Work task:
Using the text below on fine dining and cooking in America, explain in one to three sentences why the 1939 World's Fair was arguably the birthplace of contemporary fine French dining in the United States.

Text segment:
____
This began to change by the middle of the 20th century. The 1939 World’s Fair in Flushing Meadows, New York, was arguably the birthplace of contemporary fine French dining in the United States; it was the source of Henri Soule’s Le Pavillon restaurant in Manhattan, which, until its closure in 1971, was the sun around which postwar haute cuisine revolved in New York—as well as the training ground of many top chefs.
5
In the same era, the influential chef and food writer James Beard nurtured a growing appreciation of traditional American cooking and ingredients. The burgeoning American interest in fine cooking was exemplified by, and stoked by, Julia Child’s television show
The French Chef,
which debuted in 1963 and quickly became a cultural icon. The nation, increasingly richer and blessed with more leisure time, embraced cooking as a pastime and even a passion.
____
Records shown:
* W$_{3}$MoSe$_{4}$Te$_{4}$ in Pm: PBEsol (remark: doubtful) electron effective mass m* 0.69 m0
* SnSi$_{2}$ in C2/m, substitutional As impurity at the Sn site (next to 1 Si and 3 Sn), As doping level: 8.33%: PBEsol DOS within ~0.4 eV of E$_{F}$ 0.177 states/eV per atom
* SnGe5 in P3m1: LDA DOS within ~0.4 eV of E$_{F}$ 0.083 states/eV per atom
* Bi$_{2}$Sb$_{2}$Se$_{3}$Te$_{3}$ in Cm: WC (remark: doubtful: it includes the strain energy of another functional's geometry) formation energy -0.2 eV atom⁻¹
* TaW$_{3}$Si$_{8}$ in Fmmm, substitutional As impurity at the Si site (next to 5 Si, 1 Ta and 4 W), sublattice concentration 1/16: PBE lattice parameter along the a axis 6.510 angstrom, b-axis lattice constant 6.502 angstrom, lattice constant c 15.91 angstrom, mean dopant-site bond length (CN = 10) 2.683 angstrom, relative change in volume per atom 0.801 %
* BaHgPb in C2/m, (001) surface plane, 18.3-Å-thick slab: PBEsol DOS within ~0.2 eV of E$_{F}$ 0.403 states/eV per atom
* In$_{2}$AlAs$_{3}$ in Imm2, (010) surface plane, 18.9-Å-thick slab: HSE06@PBE valence band maximum below the vacuum level 5.3 eV
* Pb3SSeTe in I4mm, No. 107: PBEsol lattice parameter along the a axis 4.364 angstrom, lattice constant c 18.53 angstrom, ρ$_{calc}$ 8.095 g/cm^3, mean nearest-neighbour distance 2.944 angstrom, shortest interatomic distance 2.863 angstrom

Simulation summary

Task: estimate the MACE-MPA-0 (machine-learned potential) result for AgCoO2 (silver cobaltite) in P4/mmm (remark: not the ground state; doubtful: it relaxed to a cell whose proportions differ from the given one's by over 8%).
Answer: minimum optical phonon frequency ω_min at the Γ point (imaginary modes negative) 63.72 1/cm

Task: estimate the PBE result for intermetallic WNb2 in P-3m1 ((0001)-plane biaxial strain: -0.5%).
Answer: minimum optical phonon frequency ω_min at the Γ point (imaginary modes negative) 148.1 1/cm

Q: What does PBE give for a two-dimensional crystal of GeS (germanium(II) sulfide) (-0.75% uniaxial strain along the shortest lattice vector)?
A: The minimum optical phonon frequency ω_min at the Γ point (imaginary modes negative) is 88.70 1/cm.

Task: estimate the EAM (force field) result for intermetallic CoAl2 in P-3m1 (remark: doubtful: it relaxed to a cell whose proportions differ from the given one's by over 8%).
____
Expected answer:
The fair was the source of Henri Soule's Le Pavillon restaurant in Manhattan. Until it closed in 1971, that restaurant was the center around which postwar haute cuisine revolved in New York, and it was also the training ground of many top chefs.